C.L.R. James 1963
Source: New Society, 28 November 1963;
Transcribed: by Christian Hogsbjerg.
In portraying Trotsky’s last years Mr. Deutscher worthily completes his particular view of a representative figure of our time. He takes us unsparingly through the political catastrophes and miasma of the thirties: the rise of Hitler, appeasement, the uninterupted defeats of democracy and socialism in Europe and elsewhere. Brilliant and so far unsurpassed is his picture of the causes, horrors and results of the Russian collectivization; he is almost as good on Stalin v the Trotskyist Opposition inside Russia; here the strenuous analysis and significant details are vivified by sympathetic but realistic apercus of men like Rakovsky and lesser but not unimportant figures like Blumkin, Ivan Smirnov, Preobrazhensky. It is against this record of almost unrelieved defeat and suffering that Mr. Deutscher sets what he considers to be one of the greatest personalities in the socialist record and in fact in all history.

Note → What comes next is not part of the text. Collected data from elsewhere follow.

{"formula": "Ga₄As₃Bi", "sg": "#25", "case": "external pressure of 8 GPa", "xc": "DFT (PBEsol)", "volume [Å³/atom]": 22.2}
{"formula": "C", "sg": "Fd-3m", "case": "-1.5% biaxial strain in the (001) plane, other dimensions held", "xc": "DFT (PBE)", "lowest optical phonon at the zone centre (negative if imaginary) [cm⁻¹]": 1324, "mean electronic relative permittivity": 5.813, "long-wavelength refractive index (mean over directions)": 2.411, "observed": "unstrained C (diamond, Fd-3m): electronic permittivity = 5.7, refractive index = 2.419 (visible)"}
{"formula": "B1 ZnTe", "xc": "DFT (PBE)", "density of states within about 0.2 eV of the Fermi level [states/eV per atom]": 0.484, "mean Fermi velocity [10⁵ m/s]": 6.610}
{"formula": "D022 Al₃Ti", "sg": "#139", "case": "external pressure of 1.5 GPa", "xc": "DFT (PBEsol)", "lattice constant a [Å]": 3.799, "lattice constant c [Å]": 8.517, "density [g/cm³]": 3.479, "mean distance to the nearest neighbour [Å]": 2.687, "shortest distance from Ti to its first shell of neighbours [Å]": 2.687, "longest distance from Ti to its first shell of neighbours [Å]": 2.854, "observed": "Al3Ti (I4/mmm) at ambient pressure: a = 3.846, c = 8.607 Å, density = 3.4 g/cm³"}
{"formula": "rock-salt HfC", "xc": "DFT (PBE)", "volume [Å³/atom]": 12.6}
{"formula": "niobium nitride (Nb₃N₅)", "sg": "#63", "xc": "DFT (PBE)", "electron effective mass [m_e]": 0.39}
{"formula": "GaAlPAs", "sg": "R3m", "xc": "DFT (PBEsol)", "electron effective mass [m_e]": 0.12}
{"formula": "CoPtTe2", "sg": "P-3m1", "xc": "PET-OMat-S (machine-learned potential)", "formation energy [eV/atom]": -0.14}
{"formula": "LaCo2As2", "sg": "I4/mmm", "case": "+3% biaxial strain in the (001) plane, other dimensions held", "xc": "DFT (PBEsol)", "mean distance to the nearest neighbour [Å]": 2.540, "shortest distance from As to its first shell of neighbours [Å]": 2.358, "longest distance from As to its first shell of neighbours [Å]": 2.358}
{"formula": "GeSb", "sg": "P4/mmm", "xc": "DFT-LDA", "remark": "doubtful", "energy relative to the rocksalt structure [meV/atom]": 102.5}
{"formula": "CaBe2Ge2-type Ni₂ThP₂", "case": "biaxially strained by +1.5% in the (100) plane", "xc": "r2SCAN meta-GGA", "lattice constant c [Å]": 9.091, "density [g/cm³]": 8.911, "mean distance to the nearest neighbour [Å]": 2.445, "shortest distance from P to its first shell of neighbours [Å]": 2.269, "longest distance from P to its first shell of neighbours [Å]": 2.386, "strain normal to the (100) plane [%]": -1.487, "observed": "unstrained Ni2ThP2 (P4/nmm): a = 4.085, c = 9.08 Å (Guinier X-ray powder diffraction)"}
{"formula": "Ti3SiO8", "sg": "C2/m", "case": "+1.6% biaxial strain in the (001) plane", "xc": "DFT (PBE)", "electron effective mass [m_e]": 0.94}
{"formula": "tantalum germanide (Ta₃Ge₅)", "sg": "#47", "xc": "PET-OMat-S (machine-learned potential)", "lowest optical phonon at the zone centre (negative if imaginary) [cm⁻¹]": 36.13}
{"formula": "lanthanum aluminum oxide (LaAlO₃)", "sg": "#140", "xc": "DFT (PBE)", "remark": "doubtful: it includes the strain energy of another functional's geometry", "formation energy [eV/atom]": -3.23, "observed": "La2Al2O6 (R-3c): formation enthalpy = -3588 kJ/mol (298 K)"}
{"formula": "fcc Ni", "xc": "r2SCAN meta-GGA", "elastic Debye temperature [K]": 513.7, "observed": "Debye temperature = 390 K (fcc)"}
{"formula": "cesium potassium hafnium fluoride (CsKHfF₆)", "sg": "#156", "case": "with the lattice vectors of CsRbHfF₆", "xc": "r2SCAN meta-GGA", "computed smallest direct gap [eV]": 8.101}
{"formula": "WGeO₄", "sg": "#123", "xc": "DFT (PBE)", "density [g/cm³]": 8.941, "mean distance to the nearest neighbour [Å]": 2.112, "lattice constant a [Å]": 3.461, "lattice constant c [Å]": 4.970}
{"formula": "antifluorite Na2S", "sg": "Fm-3m", "xc": "DFT (PBEsol)", "formation energy [eV/atom]": -1.08, "observed": "formation enthalpy = -372 kJ/mol (cubic, 298 K)"}
{"formula": "Bi2Te3", "sg": "R-3m", "xc": "PBE+D3(BJ)", "lowest optical phonon at the zone centre (negative if imaginary) [cm⁻¹]": 42.09}
{"formula": "yttrium gallium nitride (YGa₅N₆)", "sg": "#10", "xc": "PET-OMAD-S (machine-learned potential)", "volume [Å³/atom]": 10.3}
{"formula": "h-BN", "sg": "#194", "case": "biaxially strained by -0.75% in the (0001) plane", "xc": "non-SCC DFTB+LJ (tight binding)", "remark": "doubtful", "hole mass (harmonic mean over directions) [m_e]": 0.922}
{"formula": "ordered Ge₁.₅Si₁.₅N₄", "sg": "#6", "case": "biaxially strained by +2% in the (100) plane", "xc": "DFT (PBE)", "longest distance from Ge to its first shell of neighbours [Å]": 1.893, "strain normal to the (100) plane [%]": -1.594}
{"formula": "TaSi₄C₅", "sg": "#160", "xc": "TPSS", "computed band gap [eV]": 0.00}
{"formula": "copper iron tin sulfide (Cu₂FeSnS₄)", "sg": "#121", "case": "+4.5% [110] uniaxial strain, lateral dimensions fixed", "xc": "DFT (PBE)", "density of states within about 0.2 eV of the Fermi level [states/eV per atom]": 0.342, "spin polarisation near the Fermi level [%]": -61.76, "largest spin moment on one atom [μB]": 3.113, "energy relative to the unstrained cell [meV/atom]": 13.13, "uniaxial stress, positive in tension [GPa]": 4.624}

He does not shirk failures and mistakes, he makes politically relevant not only Trotsky’s martyrdom but his personal relations with his son, his unshakeably steadfast wife, his family and his friends – there is a full and moving account of the apparently unpolitical life of his daughter Zina. It is difficult to disagree that nothing magnificently human was alien to Trotsky.
Mr. Deutscher’s structure is built on scrupulous use of an astonishing range of material. Thus his book itself provides the evidence for his unnecessary and quite unhistorical inflation of the exiled Trotsky’s political and prophetic roles. He notes that the Polish delegation (with which he was associated) opposed Trotsky’s decision to found a Fourth International. I well remember at the Founding Conference their somewhat effete objections. They failed because they, as well as every single delegate, lived in the faith that at the very outbreak of war, the Third International, like the Second International in 1914, would become national patriots and repudiate both the revolution and the USSR. This would immediately open the road for the Fourth International. Further, the main conference document asserted that the majority of the Russian leadership were preparing the restoration of private property in Russia. For us this ensured the revolutionary upheaval and adherence of the Russian proletariat to the Fourth International. That had been Trotsky’s thesis through the years and this grave error is what vitiates the undoubtedly brilliant insights and constant warnings of his political analyses. If, as Trotsky repeatedly asserted, the proletariat everywhere was being led to disaster by Stalinism, the conclusion could not be avoided that the proletariat was in some way unfitted for its tasks. Mr Deutscher does not show, because there is no evidence to show, that Trotsky ever concerned himself with the specific stage of social structure, new needs and new capacities, new perspectives of the proletariat, the basis on which Internationals like the First and Second were founded. Mr Deutscher somewhat wryly admits that the Fourth International was founded because the Third International had shown its inability to learn from its mistakes. Social organizations initiating new societies are not founded on such premises.
Mr Deutscher faithfully notes that in his last years Trotsky was pro-Ally against Hitler, that in an unfinished article he called on American workers to defend American capitalism in World War II, that in 1939 he stated in print that if the war did not result in the socialist revolution, then it would have to be accepted that Marxism was utopia. Mr Deutscher either palliates or deplores Trotsky’s departures from what he repeatedly describes as “classical Marxism.” By this he obviously means the doctrines of Lenin which Trotsky’s party “the Bolshevik-Leninists,” was founded to maintain and continue. Writing with 1945-1963 in mind, Mr Deutscher does not hesitate to conclude that on this type of Leninism, “Trotsky, the man of practical action, would hardly have found any effective role for himself in this whole post-war drama.” Politics has the last word. The conclusion, though politically a logical one, thus places an unconvincing epitaph on the indomitable revolutionary whom the world knew and this book so powerfully resurrects.